Foreign Policy

Cheney vs. Bush

You know, it astounds me that Dick Cheney would so profoundly embarrass his president, George W. Bush.

But after a rather rocky last six months in office — during which he was largely shunted aside, trying desperately to get a pardon for Scooter Libby and being rebuffed — what does Cheney have left?

While President Bush has exhibited a rather classy exit from power, Cheney has to continue his Limbaugh/Hannity-esque attack on President Obama. I have a strange feeling that he will not go softly into the good night, but will try desperately to resurrect himself, long after this Easter has come and gone.

Cheney’s ridiculous accusations about the U.S. being “less safe” serve no purpose but to try and convince himself that tossing civil liberties to the wind, covering up illegal acts, launching a calculated, unnecessary war in Iraq, conducting it with the utmost incompetence and encouraging torture were all justified.
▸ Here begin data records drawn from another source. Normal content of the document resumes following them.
# A fitted model's guesses for real and hypothetical materials

We ran ML-r2SCAN+rVV10 with HSE06 band edges on Ta2O5 (100) covered by La (001) and found that its Schottky barrier height for electrons is 0.53 eV.
When migration of the Mg interstitial in magnesium metatitanate [R3c, no. 161] (ion charge: 2, path: the easiest) is calculated with ML-r2SCAN on a learned potential's paths, the migration energy ΔE_m is 1.85 eV.
We ran an ML model of the study of adsorption in HSE06+D4 (starting from r2SCAN's structures) on the (331) surface of BiMoO3 [Fd-3m] and found that its HSE06-D4 E_ad of H is -0.70 eV.
When VC3 (101) [I4/mmm, no. 139] is calculated with ML-r2SCAN+rVV10, the surface energy per unit area is 2.04 J/m^2.
We ran ML-r2SCAN+rVV10 on Al4SnSb2Te (103) [I-42m, no. 121] and found that its surface energy per unit area is 0.79 J/m^2.
When CsGaSO3Cl3F [P1, no. 1] (evaluated at temperature T = 300 K) is calculated with ML-r2SCAN meta-GGA, the monoisotopic lattice thermal conductivity is 0.46 W m-1 K-1.
We ran ML-r2SCAN+rVV10 on tetragonal MnPd (001) deposited on tetragonal AlGaAs2 (112) [zincblende (110)] (remark: this method failed a lab check) and found that its work of interfacial separation is 1.94 J/m^2.
When RhBi3 (012) [Pnma, no. 62] is calculated with ML-r2SCAN+rVV10, the surface energy per unit area is 0.51 J/m^2.
When C14H32Br6As2Se [P-1, no. 2] is calculated with ML-r2SCAN+rVV10, the incompressibility is 11.8 GPa.
When MgNp2SbPt4Au [Fmm2] is calculated with ML-r2SCAN meta-GGA, the plasma energy ħω_p (r2SCAN) is 2.19 eV.
We ran ML-r2SCAN+rVV10 on Cu8In7SbSe8S8 [C2, no. 5] and found that its Tr(κ_L)/3 of the isotopically pure material at 300 K (BTE, r2SCAN functional) is 3.8 W m-1 K-1.
We ran ML-r2SCAN meta-GGA on glassy Al0.45Si0.3Y0.25O1.65 (remark: a learned potential made the glass) and found that its estimated gap with tail states is 4.49 eV.
When Ca7HgO8 [Fm-3m] is calculated with ML-HSE06 hybrid DFT, the clamped-ion dielectric permittivity ε(∞) is 3.69.
We ran ML-r2SCAN+rVV10 with HSE06 band edges on monolayer SnS on Mo(110) (remark: this method failed a lab check) and found that its Schottky barrier height for electrons is 0.88 eV.
When Rb4CdBr6 [R-3c] is calculated with ML-r2SCAN and r2SCAN+rVV10, the clamped-ion dielectric permittivity ε(∞) is 2.85.
We ran an ML model of a dielectric-dependent hybrid with spin–orbit coupling on the junction between β-Al1.5In0.25Ga0.25O3 and β-AlGa0.5In0.5O3, strained to β-Al0.25Ga1.75O3 (001) (remark: this method failed a lab check) and found that its conduction-band offset (second layer minus the first layer) is -0.77 eV.
When amorphous Zn35Si9Te30Se26 is calculated with ML-r2SCAN+rVV10 (remark: a learned potential made the glass), the Young's modulus of elasticity is 30.8 GPa.
When Zr10Ge7 [P-31m, no. 162] is calculated with ML-r2SCAN meta-GGA, the shear modulus of elasticity is 81 GPa.
When Sc4MgP4S [I4/mmm, no. 139] is calculated with ML-r2SCAN meta-GGA, the estimated band-gap energy is 0.00 eV.
We ran ML-HSE06 with spin–orbit coupling on the junction between In0.4375Al0.4375Ga0.125As0.0625Sb0.9375 and Ga0.875Al0.125Sb, strained to Al0.9375Ga0.0625Sb (001) (remark: this method failed a lab check) and found that its conduction-band offset (second layer minus the first layer) is -0.21 eV.
We ran ML-r2SCAN meta-GGA on a Hf5Ga3/ZnO (0001) Schottky contact and found that its interface energy is -4.17 J/m^2.
We ran ML-r2SCAN+rVV10 on hexagonal WS2 (0001) deposited on orthorhombic GeF2 (101) (remark: this method failed a lab check) and found that its work of interfacial separation is 0.24 J/m^2.
When Rb4MnPdF12 [P-1, no. 2] is calculated with ML-r2SCAN meta-GGA, the enthalpy of formation is -2.63 eV/atom.
We ran ML-r2SCAN+rVV10 on I41/amd YSi2(001) on Pnma LaScO3(001), fit 2 (remark: this method failed a lab check) and found that its work of interfacial separation is 1.38 J/m^2.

None of these actions, Mr. Cheney, have made us more safe; quite the opposite, actually.

The Cheney foreign policy — go it alone, my way or the highway, we are the answer — took what was a united world against terrorism in September of 2001 and tore it asunder. Mr. Cheney’s policies created more terrorists than we have killed, caused the world to rise up against the U.S. when we needed its support and left our foreign policy in a shambles.

So rather than revisit his Dr. Strangelove persona, maybe Mr. Cheney might want to take a page out of President Bush’s book and try and live out his years quietly as an ex-vice president.